The next gain made by the plebeians was the annual appointment from their own ranks of two officers, called AEDILES. [Footnote: The word "Aedile" is derived from Aedes, meaning temple.] These officers held nearly the same position in reference to the Tribunes that the Quaestors did to the Consuls. They assisted the Tribunes in the performance of their various duties, and also had special charge of the temple of Ceres. In this temple were deposited, for safe keeping, all the decrees of the Senate.

These two offices, those of Tribune and Aedile, the result of the first secession, were filled by elections held at first in the Comitia Centuriáta, but later in an assembly called the COMITIA TRIBÚTA, which met sometimes within and sometimes without the city walls.

This assembly was composed of plebeians, who voted by "tribes" ( tributa, meaning composed of tribes), each tribe being entitled to one vote, and its vote being decided by the majority of its individual voters. [Footnote: These "tribes" were a territorial division, corresponding roughly to "wards" in our cities. At this time there were probably sixteen, but later there were thirty-five. The plebeians in the city lived mostly in one quarter, on the Aventine Hill.]

The Comitia Tribúta was convened and presided over by the Tribunes and Aediles. In it were discussed matters of interest to the plebeians. By it any member could be punished for misconduct, and though at first measures passed in it were not binding on the people at large, it presently became a determined body, with competent and bold leaders, who were felt to be a power in the state.

The aim of the patricians was now to lessen the power of the Tribunes; that of the plebeians, to restrain the Consuls and extend the influence of the Tribunes. Party spirit ran high; even hand to hand contests occurred in the city. Many families left Rome and settled in neighboring places to escape the turmoil. It is a wonder that the government withstood the strain, so fierce was the struggle.

The AGRARIAN LAWS at this time first become prominent. These laws had reference to the distribution of the PUBLIC LANDS. Rome had acquired a large amount of land taken from the territory of conquered cities. This land was called AGER PUBLICUS, or public land.
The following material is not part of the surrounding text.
First-principles data

WC predicts that Ag6O2ClBr [Cmmm] has a volume of 17.6 Å³ per atom. PBEsol+SOC predicts that Ni7Ta [I4/mmm] has a density of states within about 0.2 eV of the Fermi level of 1.232 states/eV per atom.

Some of this land was sold or given away as "homesteads," and then it became AGER PRIVÁTUS, or private land. But the most of it was occupied by permission of the magistrates. The occupants were usually rich patricians, who were favored by the patrician magistrates. This land, so occupied, was called AGER OCCUPÁTUS, or possessio; but it really was still the property of the state. The rent paid was a certain per cent (from 10 to 20) of the crops, or so much a head for cattle on pasture land. Although the state had the undoubted right to claim this land at any time, the magistrates allowed the occupants to retain it, and were often lenient about collecting dues. In course of time, this land, which was handed down from father to son, and frequently sold, began to be regarded by the occupants as their own property. Also the land tax (TRIBÚTUM), which was levied on all ager privátus, and which was especially hard upon the small plebeian land-owners, could not legally be levied upon the ager occupátus. Thus the patricians who possessed, not owned, this land were naturally regarded as usurpers by the plebeians.

The first object of the AGRARIAN LAWS was to remedy this evil.

SPURIUS CASSIUS, an able man, now came forward (486?), proposing a law that the state take up these lands, divide them into small lots, and distribute them among the poor plebeians as homes (homesteads). The law was carried, but in the troublesome times it cost Cassius his life, and was never enforced.